I thought about this based on an article in which financial writer Michael Kitces examines the safe withdrawal rate for the drawdown of retirement wealth. Kitces shows that a retiree who holds a 60-40 stock-bond portfolio and follows the conventional “4% rule” for spending down retirement wealth would be more likely to quintuple his retirement wealth than he would be to run out of money within 30 years.

I’m a little skeptical about these kinds of drawdown rules and the “Monte Carlo” simulations that are used to explore them. I’m not questioning Kitces’ numbers. But we don’t know whether investment returns will be the same going forward as they were in the past, and (to my mind) there’s good reason to believe they won’t be. But more importantly, just looking at the probabilities of different events doesn’t tell you the values that retirees place on them. Assuming you retired with a decent income, quintupling your wealth won’t improve your quality of life nearly as much as running out of money would hurt it.

But Kitces’s article made me think of recent research looking at how retirees’ wealth changes over the course of their retirement. In theory, wealth should decline overtime. And, if they’ve designed things perfectly it should run out just after they’ve died, maybe leaving a few unpaid bills behind for good measure.
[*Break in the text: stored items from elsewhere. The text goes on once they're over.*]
Simulation summary

Q: What does r2SCAN+rVV10 give for I4/mcm W5Si3(110) on Fm-3m Al(111)?
A: The work of separation is 3.54 J/m², the shortest distance across is 2.62 Å and the contact potential is 0.521 eV.

Q: What does HSE06+SOC give for the interface of Si with SiGe (Ge fraction 0.46875), (001) orientation, at the in-plane lattice constant of Si?
A: The electron barrier from the first layer into the second is 0.165 eV, the hole barrier from the first layer into the second is -0.493 eV, the theoretical first layer's gap is 1.12 eV and the theoretical second layer's gap is 0.795 eV.

Q: What does PBEsol give for Sc3Ga4 (Immm)?
A: The theoretical band gap is 0.00 eV.

Q: What does r2SCAN give for Al1 P1 Si1 (P3m1)?
A: The strain at the best match to 4H-SiC(0001) that keeps its symmetry is 8.1 %, the smallest cell that fits 4H-SiC(0001) within 2% is 156 Å², the strain at the best simple match to 4H-SiC(0001) that keeps its symmetry is 20.4 % and the strain at the best simple match to 4H-SiC(0001) is 20.4 %.

Q: What does r2SCAN with HSE06 band edges give for Ca on InGaAs2(001) (remark: this method failed a lab check: a barrier's change between two contacts on one III–V crystal; this method failed a lab check: a barrier's change between two nitrides or other such compounds on Si or Ge)?
A: The electron barrier is -0.417 eV and the hole barrier is 0.936 eV.

Q: What does r2SCAN+rVV10 with HSE06 band edges give for tetragonal TlSe(110) grown on tetragonal AlInAs2(100) [zincblende (110)]?
A: The valence offset (film less substrate) is -0.200 eV and the conduction offset (film less substrate) is -1.08 eV.

Task: estimate the r2SCAN+rVV10 result for SiO2(001) (P41212) grown on cubic Sc4C3(100).
Answer: shortest distance across 1.79 Å

Q: What does r2SCAN+rVV10 give for Fm-3m SrTe(100) on P42/mnm TiO2(100)?
A: The work of separation is 0.709 J/m², the shortest distance across is 2.45 Å and the interface dipole is -1.02 eV.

Simulation summary

When the (0001) surface of hafnium tantalum germanide (Hf3Ta2Ge3) (P6_3/mcm, hexagonal) is calculated with the study of adsorption in HSE06+D4 (starting from r2SCAN's structures), the energy of adsorption of hydrogen from D4-corrected HSE06 is -1.76 eV. When the (210) surface of TmPtGa (Pnma) is calculated with RPBE (remark: on (210), next to Ga, Pt and Tm), the RPBE energy of N2 fragments coadsorbed on neighboring sites is 0.20 eV. When TaIr2Zn (I4/mmm) is calculated with r²SCAN, the bulk modulus B is 274 GPa. When the (010) intermetallic Sc5In surface (Cmmm, orthorhombic) is calculated with r²SCAN (remark: on the Sc side of (010), with the saddle 0.27 eV below the gas), the r2SCAN activation energy for NH3 dissociation from the gas phase is 0.00 eV. When the (001) surface of Ba2TiSi2O8 (P4bm) is calculated with r²SCAN (remark: may be polar), the E_surf is 1.13 J m⁻². We ran r²SCAN on Zr15MoO32 (P1) and found that its calculated density is 6.08 g cm⁻³, its formation energy ΔE_cp relative to the most competing phases is 29 meV per atom and its cohesive energy is 7.40 eV atom⁻¹. We ran GGA-PBEsol on a neutral missing C atom in alpha-AlTi3C2 and found that its M_tot(with vacancy) − M_tot(pristine) is 0.00 μB. When Cd2SiO4 (Pnma) is calculated with r2SCAN+rVV10, the bulk modulus B is 63 GPa. In experiments on Cd2SiO4 (thenardite structure, Fddd), the bulk modulus is 119.5 GPa (high-pressure structure refinement). We ran r²SCAN on manganese iron germanide (MnFe6Ge) (P-6m2, hexagonal) and found that its atomic volume is 12.2 Å³ per atom. We ran r²SCAN on intermetallic MnGa4 (Im-3m, cubic) and found that its mean E_vac for a set of vacancies is 1.86 eV. When Mg2SeS (P-4m2, tetragonal) is calculated with the study of doping limits (r2SCAN+rVV10, against HSE06's band edges), the n-type Fermi-level limit below E_C is -0.74 eV and the E_pin(p-type) − E_VBM is 0.38 eV. We ran r2SCAN+rVV10 on cadmium zinc selenide (CdZn4Se5) (I-4, tetragonal) and found that its formation energy per atom is -0.80 eV atom⁻¹. We ran r2SCAN+rVV10 on BiSb3Te3 (R3m, rhombohedral) and found that its bulk modulus B is 34 GPa. When yttrium gallium aluminum oxide (YGa28Al3O48) (P1, triclinic) is calculated with r2SCANh, the formation energy per atom is -2.27 eV atom⁻¹. When SbPO4 (P2_1/m, monoclinic) is calculated with r2SCAN+rVV10, the atomic volume is 13.4 Å³ per atom. When Ca5Zn6 (Cmmm) is calculated with r²SCAN, the calculated density is 3.59 g cm⁻³, the formation energy ΔE_cp relative to the most competing phases is 13 meV per atom, the cohesive energy is 2.01 eV atom⁻¹ and the density of states at the Fermi level is 0.78 per eV per atom.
Computed values

GeSi<sub>2</sub>N<sub>4</sub> in Pm, monoclinic, +2% biaxial strain in the (001) plane | HSE06@PBE | theoretical E<sub>g</sub> (direct): 4.833 eV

Calculated properties

| Compound | System | Functional | Remark | Longitudinal surface stress along the 5.21 Å edge of the surface cell (negative if compressive) [N/m] | Surface stress ⊥ 5.21 Å cell edge (+ tensile, − compressive) [N/m] | Absolute shear surface stress along the 5.21 Å lattice vector [N/m] |
|---|---|---|---|---|---|---|
| antipolar Pbca HfO₂ (001) slab in vacuum (6 cation layers) | indexed on a 10.0 × 5.2 × 5.0 Å cell, with 2 × (O replaced by NH) on each face per 52 Å² cell | r²SCAN+rVV10 | not checked against measurements | -2.15 | 0.93 | 0.30 |
| a free-standing (100) film of 6 cation layers cut from monoclinic (P21/c) Hf0.5Zr0.5O2 | Hf and Zr in alternate planes, with 2 HCl taken up on each face per 27 Å² cell | r²SCAN+rVV10 | not checked against measurements | -2.76 | 0.70 | 0.01 |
First-principles data

1. Cd2SeTe (P3m1), at 4 GPa: r2SCAN V/N 29.5 Å³/atom
2. TiSiTe, sheet: LDA vacuum work function 4.99 eV
3. MoTe2, freestanding sheet: HSE06 E_vac − E_CBM 3.65 eV
4. Ag2PbO2 (C2/c, monoclinic), -3% biaxial strain parallel to (001): CHGNet 0.3.0 (machine-learned potential) strain energy per atom 2.618 meV per atom, average in-plane stress (tensile positive) -0.714 GPa
5. TaVSiGe (Pmm2, orthorhombic): rSCAN V/N 15.1 Å³/atom
6. TaNb3P4 (C2), +2% uniaxial strain along [100]: LDA strain energy per atom 7.558 meV per atom, uniaxial stress σ (positive in tension) 7.782 GPa
7. Au2NiAg (F-43m), on the lattice of Cu2NiAg: PBE average nearest-neighbor distance ⟨d_NN⟩ 2.577 Å, ⟨d⟩ from the Au site to its 8 NNs 2.577 Å
8. BePbCTe (I2_12_12_1, orthorhombic): r2SCAN V/N 24.2 Å³/atom
9. SiSe2 (P4_2/mnm, tetragonal): PBEsol theoretical density 4.901 g/cc, average nearest-neighbor distance ⟨d_NN⟩ 2.406 Å, unit-cell edge length a 5.944 Å, cell length c 3.569 Å, ⟨d⟩ from the Si site to its 6 NNs 2.467 Å [expt.: SiSe2 (Ibam): density = 3.65 g/cm³]
10. WP (P-6m2, hexagonal): PBE Debye temperature from elastic constants 464.6 K [expt.: WP (Pnma): Debye temperature = 472 K (single crystal, calorimetric, low-temperature specific heat)]
11. Zn4CrAlO7 (P6_3/mmc, hexagonal): PBE+U calculated gap between occupied and unoccupied bands at the sampled k-points (may overestimate the band gap, reported as 0 below 0.1 eV) 1.76 eV
12. ordered Mg0.5Cd0.5SnO3 (R3, rhombohedral), -0.5% biaxial strain parallel to (0001): PBEsol+D3 conduction-band effective mass 0.22 m₀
crystal	symmetry	case	functional	remark	substitution energy E_sub [eV]
PbO2	Pnma	Na substituting for Pb, 1 in 8	r2SCAN+SOC	doubtful: it includes the strain energy of another functional's geometry	4.30
CrB-type BNi	-	point defect Sn_Ni, sublattice concentration 1/12	LDA	doubtful: it includes the strain energy of another functional's geometry	5.48
orthorhombic InS	-	point defect Pt_In, sublattice concentration 1/16	MACE-MPA-0 (machine-learned potential)	doubtful: it relaxed to a cell whose proportions differ from the given one's by over 8%	1.39
tetragonal ordered ScRu2Ga0.5Al0.5	#123	point defect Sn_Ga, sublattice concentration 1/4	r²SCAN	-	-0.05
Th2S2SeH2	-	As substituting for Se in a sheet, 1 in 4	HSE06	doubtful: it includes the strain energy of another functional's geometry	2.77
triclinic ordered MoS0.5Se0.75Te0.75	#1	point defect I_Te (site 2 of 3), sublattice concentration 1/6	optB88-vdW	doubtful: it includes the strain energy of another functional's geometry	0.69
tetragonal ordered Sn0.5Ge0.5	#115	point defect P_Ge (next to 2 Ge and 2 Sn), sublattice concentration 1/16	r2SCAN+rVV10+SOC	doubtful: it includes the strain energy of another functional's geometry	0.32
monoclinic InNbO4	-	point defect Na_In, sublattice concentration 1/4	vdW-DF-cx	doubtful: it includes the strain energy of another functional's geometry	3.65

But that’s not what’s happening.

Starting with the Federal Reserve’s Survey of Consumer Finances, let’s look at retirees who were ages 65 to 67 in the year 1989. The median household in that age group had a net worth of $122,318 in 2013 dollars. By 1998, when this group of retirees was aged 74 to 76, their median net worth had risen to $219,146. By ages 83 to 85 in 2007 their median net worth had increased to $247,532 and even after the housing crash the median net worth in 2013, for households then aged 89 to 91, had declined only to $202,400. It’s hard to see these figures as showing the typical retiree household running out of money. And note that these figures are medians, not means, so they’re not influenced by huge wealth holdings of the mega-rich.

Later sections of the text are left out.